Purpose of the Study:

  • To characterize the crystal structure and properties of calcium pentamolybdenum titanium decaoxide.
  • To investigate the impact of substituting strontium or europium with calcium in the AMo(5)(Ti(0.7)Mo(0.3))O(10) structure.

Main Methods:

  • Single-crystal X-ray diffraction analysis to determine the crystal structure.
  • Analysis of atomic coordination and site occupancies within the crystal lattice.

Main Results:

  • The title compound, calcium pentamolybdenum titanium decaoxide, is isomorphous with AMo(5)(Ti(0.7)Mo(0.3))O(10) (A = Sr, Eu).
  • Smaller calcium ions lead to increased molybdenum content at capping sites of Mo(10) clusters, forming Mo(11) and Mo(12) clusters.
  • The oxygen framework results from ABAC stacking of close-packed layers; Ca(2+) ions are 10-coordinated, and Ti(4+) is octahedrally coordinated.

Conclusions:

  • The substitution of larger A-site cations with smaller Ca(2+) significantly alters the molybdenum distribution within the bioctahedral clusters.
  • The observed structural modifications offer insights into the formation and stability of molybdenum-titanium oxide frameworks.

____

▸ WHAT THIS EXERCISE ASKS:
(a) According to the summary on calcium pentamolybdenum titanium decaoxide, what stacking of close-packed layers does the oxygen framework result from?
(b) List all the section headings that appear in the summary on calcium pentamolybdenum titanium decaoxide.

▸ DATA:

____

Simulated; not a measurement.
{"material": "LaZn₅ on Ge(001)", "family": "metallic compounds on silicon and germanium", "design": {"semiconductor": "Ge", "face": "(001)", "contact": "LaZn5"}, "name": "LaZn₅ on Ge(001)", "semiconductor": "Ge", "semiconductor_face": "(001)", "contact": "LaZn5", "contact_structure": "relaxed from COD 2233312", "contact_space_group": "P6/mmm", "spin": "none, so any magnetic order is left out", "terminating_element": null, "segregated_element": null, "method": "Periodic cells of alternating semiconductor and contact, each with two interfaces and its own orientation of the contact, which takes the strain. The learned potential PET-MAD chose each cell's endings and arrangement. Our DFT code then relaxed all but the semiconductor's middle in r²SCAN (PAW, 480 eV). A barrier joins r²SCAN's Fermi level to the bulk's HSE06 band edges through the electrostatic potential in that middle, with spin–orbit coupling in the valence edge. It and the interface energy are means of the cell's two interfaces. The interface energy is against the bulk semiconductor and the strained contact, whose strain energy is the learned potential's, at the chemical potentials given, and against the pure element for any added atoms. A relaxation has settled once its forces are under 0.12 eV/Å and the next step promises under 0.03 eV, or once they are under 0.35 eV/Å and two steps have gained under 0.03 eV.", "check_against_measurements": {"summary": "This method failed its comparison with measurements on such contacts. Against published barriers of 12 compound contacts on Si and Ge, half of them sputtered nitrides and most with one reading, it was 0.30 eV off (root mean square).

____

▸ ANSWERS TO THIS EXERCISE:
(a) ABAC stacking

(b) Purpose of the Study; Main Methods; Main Results; Conclusions